An important part of  any teaching application or teaching dossier is the statement of Teaching Philosophy. Graduate students who first put together their dossier have the challenge of articulating what, to that point, has likely been implicit and underdeveloped: their teaching philosophy.

What is it that you are trying to accomplish with teaching? Why do you want to be a professor? What are the assumptions, understandings and questions that guide you when you enter the classroom? Most graduate students, if asked, have an idea of what teaching styles they enjoy – after all, they’ve been in classes and watched professors and teachers for a large portion of their life! But articulating what is important to you is a different animal. It’s much more challenging to put in words exactly what it is that you want to carry on, what your personal philosophy is.
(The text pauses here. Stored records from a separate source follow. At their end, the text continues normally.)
Computed values

Crystal & Symmetry & Case & Method & Remark & Result \\
\hline
Hf6CoPt2 & Amm2 & - & r2SCAN & - & mean Bader charge (Hf) 1.13 e; mean Bader charge (Co) -2.11 e; mean Bader charge (Pt) -2.35 e \\
Cs3RbK4Br8 & R-3m & - & r2SCAN+rVV10 & - & hole mass (in the ab plane) 3.9 m_e; hole mass (along c) 3.7 m_e \\
C8H14MgN4O8 & P2_1/c & - & r2SCAN+rVV10 & - & electrons per atom (filled shells, H 1s) 0.5; band centre from the valence band top (filled shells, H 1s) -6.91 eV \\
RhPt3 & Pm-3m & - & r2SCAN & - & theoretical band gap 0.00 eV \\
KNaFe2Cl8 & C2/m & - & r2SCAN+U+rVV10 & - & formation energy -1.42 eV/atom \\
NaCdVO4 & Cmcm & - & r2SCAN & - & formation energy -2.13 eV/atom \\
La2Au3InAl4 & P-4m2 & - & r2SCAN & metallic, and in good metals electrons carry most of the heat & bulk over shear modulus 2.03; longitudinal sound speed 4.31 km/s; transverse sound speed 2.35 km/s; mean sound speed 2.62 km/s; Debye temperature 282 K; minimum lattice thermal conductivity 0.65 W/(m K) \\
Rb2NpPu2Se6 & C2/m & 237Np Mössbauer spectrum & r2SCAN+rVV10 & - & isomer shift against NpAl2 (Np) 2 mm/s \\
Sr2FeSnO6 & P4/mmm & - & r2SCAN+U & - & mean Bader charge (Sr) 1.64 e; mean Bader charge (Fe) 1.97 e; mean Bader charge (Sn) 2.64 e; mean Bader charge (O) -1.31 e \\
Sc3AgC & Pm-3m & - & r2SCAN & - & volume 18.4 Å³/atom \\
La2Au2In & P4/mbm & - & r2SCAN & - & unscreened plasma energy of free electrons 3.74 eV; least unscreened plasma energy over polarisations 3.29 eV; lowest plasmon 11.04 eV; plasmonic quality −ε1/ε2 at 633 nm 0.31; sunlight absorbed by an opaque piece 41 %; daylight through a 10 nm film 33 % \\
NiPt2B & Pnma & - & r2SCAN & - & mean Bader charge (Ni) 0.33 e; mean Bader charge (Pt) -0.32 e; mean Bader charge (B) 0.32 e \\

Crystal, Space group, Case, Theory, Remark, Result
LiLu2NbO6, P21/c, -, HSE06+BSE, doubtful, ground-state direct-exciton binding energy 0.918 eV; energy of the lowest optically active exciton 4.542 eV; BSE refractive index at 589 nm 2.190
NaCaAs, F-43m, cell parameters taken from NaCaP, HSE06+BSE, -, ground-state direct-exciton binding energy 0.299 eV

| Compound | Space group | Case | Theory | Result |
|---|---|---|---|---|
| Cd₃Se₂Te | P3m1 | P_{Se} center (site 2 of 2), 12.5% P | DFT-r2SCAN | lattice parameter along the a axis 4.391 Å; length of lattice vector c 10.95 Å; average bond length at the dopant site (4 nearest neighbors) 2.502 Å; relative change in volume per atom -1.356 % |
| Ga5N2PSb2 | Cm | - | SevenNet-l3i5 (machine-learned potential) | atomic volume 19.3 Å3/atom |
| Al2InGaO6 | R3 | - | SevenNet-l3i5+D3(BJ) (machine-learned potential) | bulk elastic modulus 200 GPa |
| (112̄0) AuIrSn₂Zr₂ surface | R3m | 11.3 Å film | DFT-PBEsol | WF 4.29 eV |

{"formula": "ZrTiPt2Si2", "sg": "P-4m2", "case": "-2.4% biaxial strain in the (100) plane", "xc": "DFT-HSE06", "calculated bandgap [eV]": 1.6}
{"formula": "orthorhombic AlBNP", "sg": "Pmm2, No. 25", "xc": "DFT-HSE06", "ΔE_f [eV atom⁻¹]": -0.3}
{"formula": "monoclinic Sr3Ca3CoCu2Al3", "sg": "Cm, No. 8", "case": "under 2 GPa pressure", "xc": "HSE03+SOC", "calculated bandgap [eV]": 0.0}
{"formula": "tetragonal Ba4Hg", "sg": "I4/m, No. 87", "xc": "DFT-HSE06", "C33 [GPa]": 27.42, "C44 [GPa]": 8.11, "Poisson's ratio ν_H in the Hill approximation": 0.268}
{"formula": "NbS", "sg": "I41md", "xc": "HSE03", "lowest Γ-point phonon frequency excluding acoustic modes (imaginary reported as negative) [cm^-1]": 165.4}
{"formula": "tetragonal CrCu2ScN", "sg": "P4/mmm, No. 123", "xc": "rev-vdW-DF2", "ΔE_f [eV atom⁻¹]": 0.1}
{"formula": "L10 iron platinum", "sg": "P4/mmm, No. 123", "xc": "HISS", "calculated bandgap [eV]": 0.0}
{"formula": "orthorhombic NbTaW", "sg": "Imma, No. 74", "xc": "DFT-r2SCAN", "density [g/cm3]": 13.96, "average nearest-neighbor distance [Å]": 2.812, "unit-cell edge length a [Å]": 5.284, "lattice parameter b [Å]": 5.451, "unit-cell parameter c [Å]": 7.559, "⟨d_NN⟩ (W site, 6-fold coordination) [Å]": 2.666}
{"formula": "rhombohedral RaCaSe2", "sg": "R-3m, No. 166", "xc": "DFT-r2SCAN", "density [g/cm3]": 5.389, "average nearest-neighbor distance [Å]": 3.131, "unit-cell edge length a [Å]": 4.502, "unit-cell parameter c [Å]": 22.33, "⟨d_NN⟩ (Ca site, 6-fold coordination) [Å]": 3.058}
{"formula": "monoclinic Ba2AuIn3", "sg": "Cm, No. 8", "case": "+1.5% (001) biaxial strain", "xc": "DFT-r2SCAN", "atomic volume [Å^3/atom]": 32}
{"formula": "tetragonal CsRbCa2As2", "sg": "P4mm, No. 99", "xc": "DFT-HSE06", "calculated bandgap [eV]": 2.0}
{"formula": "tetragonal Cs2TlTaSe4", "sg": "I-42m, No. 121", "xc": "DFT-r2SCAN", "electron effective mass m* [m_0]": 1.01}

[ωB97M-V/C-PCM//B3LYP-D4 with no outer waters] conversion of aqueous [Cu(H2O)6]²⁺ to [Cu(C2H3O2)(H2O)5]⁺ by uptake of C2H3O2⁻ and loss of H2O, ligand, in any protonation state: acetate (remark: the same calculation in ωB97M-V/SMD missed its lab check): decadic logarithm of the complexation constant at 25 °C = 15.9
[ωB97M-V/SMD//B3LYP-D4 with 12 explicit outer waters] aqueous complexation reaction [Fe(H2O)6]³⁺ + C3H6NO3⁻ = [Fe(C3H6NO3)(H2O)4]²⁺ + 2 H2O, ligand, in any protonation state: L-serinate (remark: this method missed its lab check; the method's mean absolute error on like measurements is 1.8 log units): decadic logarithm of the complexation constant at 25 °C = 11.7, ΔG°_rxn(25 °C) = -66.6 kJ/mol
[PBE0-D3(BJ)/SMD//B3LYP-D4 with no outer waters] the aqueous equilibrium [Ru(H2O)6]³⁺ + C8H4O4²⁻ ⇌ [Ru(C8H5O4)(OH)(H2O)4]⁺ + H2O, ligand, in any protonation state: phthalate (remark: the same calculation in ωB97M-V/SMD missed its lab check; the method's mean absolute error on like measurements is 8.8 log units): decadic logarithm of the complexation constant at 25 °C = 26.0
[r²SCAN-D4/SMD//B3LYP-D4 with 12 explicit outer waters] complexation equilibrium [SbCl4(H2O)]⁻(aq) + Cl⁻(aq) ⇌ [SbCl5]²⁻(aq) + H2O (remark: the same calculation in ωB97M-V/SMD missed its lab check; the method's mean absolute error on like measurements is 1.9 log units): decadic logarithm of the complexation constant at 25 °C = -2.1
[DLPNO-CCSD(T)/CBS//B3LYP-D4 plus ωB97M-V/SMD solvation with no outer waters] substitution of CH3O3S⁻ for H2O in aqueous [Ga(H2O)6]³⁺ to form [Ga(CH3O3S)(H2O)5]²⁺, ligand, in any protonation state: methanesulfonate (remark: the same calculation in ωB97M-V/SMD missed its lab check; the method's mean absolute error on like measurements is 9.5 log units): decadic logarithm of the complexation constant at 25 °C = 5.4
[PBE0-D3(BJ)/SMD//B3LYP-D4 with 12 explicit outer waters] conversion of aqueous [Cu(H2O)6]²⁺ to [Cu(NCS)(H2O)5]⁺ by uptake of NCS⁻ and loss of H2O, ligand, in any protonation state: thiocyanate (remark: the same calculation in ωB97M-V/SMD missed its lab check; the method's mean absolute error on like measurements is 2.2 log units): decadic logarithm of the complexation constant at 25 °C = 4.5
[ωB97M-V/SMD//B3LYP-D4 with no outer waters] aqueous equilibrium [Ce(H2O)9]⁴⁺ + F⁻ ⇌ [CeF(H2O)7]³⁺ + 2 H2O (remark: this method missed its lab check; the method's mean absolute error on like measurements is 8.1 log units): decadic logarithm of the complexation constant at 25 °C = 28.3, ΔG°_rxn(25 °C) = -161.7 kJ/mol
[ωB97M-V/SMD//B3LYP-D4 with no outer waters] complexation equilibrium [MoF5(H2O)]⁻(aq) + F⁻(aq) ⇌ [MoF6]²⁻(aq) + H2O (remark: this method missed its lab check; the method's mean absolute error on like measurements is 8.1 log units): decadic logarithm of the complexation constant at 25 °C = 14.5, ΔG°_rxn(25 °C) = -82.8 kJ/mol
| Formula | System | Functional | Remark | Lower limit of log10 of the uptake rate on Cu(111) over that on SiO2 (250 °C) | Lower limit of log10 of the uptake rate on Cu(111) over that on SiO2 (400 °C) | Lower limit of log10 of the uptake rate on Cu(111) over that on SiO2 (550 °C) | Upper limit of log10 of the uptake rate on Cu(111) over that on SiO2 (250 °C) | Upper limit of log10 of the uptake rate on Cu(111) over that on SiO2 (400 °C) | Upper limit of log10 of the uptake rate on Cu(111) over that on SiO2 (550 °C) |
|---|---|---|---|---|---|---|---|---|---|
| bare Cu(111) as against amorphous SiO2 with 4.1 × 10¹⁴ OH/cm² | initial uptake of TaCl5 after the inhibitor aniline (100 Pa; a full layer wherever it stays), precursor pressure of 10 Pa | transition-state theory on rev-vdW-DF2//r2SCAN+rVV10 (no better than guessing on published processes) | this method missed its lab check on sticking probabilities; first steps on ideal surfaces, not a film's selectivity; one patch of a glass that a learned potential made; the limits are for a further step that takes 1 s or no time; the slab has a lower form; this approach missed its lab check on selectivity | -4.6 | -6.9 | -8.2 | 0.4 | 0.7 | 0.7 |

tetragonal ordered Ba0.8Ca0.2Zn (P4/mmm, No. 123); r2SCAN; wavelength at the reflectance minimum 650 nm; reflectance R(λ_dip) 54 %
tetragonal Ca4YZn5 (P4/mmm, No. 123); r2SCAN; wavelength at the reflectance minimum 580 nm; reflectance R(λ_dip) 44 %
rhombohedral ScZn17Al (R3m, No. 160); r2SCAN; wavelength at the reflectance minimum 700 nm; reflectance R(λ_dip) 68 %
hexagonal HfZrSnN (P-6m2, No. 187); r2SCAN; wavelength at the reflectance minimum 630 nm; reflectance R(λ_dip) 51 %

Any honest faculty member will tell you that their teaching philosophy has morphed and changed with their experiences, what they held dear upon entry into their first classroom has evolved to the point where it’s barely recognizable. But you have to start somewhere. Let me give you a starting point.

The classroom is a microcosm of the external community. Your teaching will set guidelines and expectations for the relationships and interactions within your little community but, beyond this, they also model how you conceive of other human relationships. If you believe humans were meant to be collaborative, how can you model this in your classroom? If you are the dictator of your classroom, what does this model to your students in regards to relationships with power figures and learning? If you treat your students with respect, you model the respect you hope to receive.

This might seem basic but it gives an opening for thinking about your teaching philosophy. What relationships do you hope to model for your students? With peers? With professors? With knowledge and learning? Why are these relationships important? If you don’t believe lecturing is the most effective way to learn, why? And how does this relate to the relationships you want to create?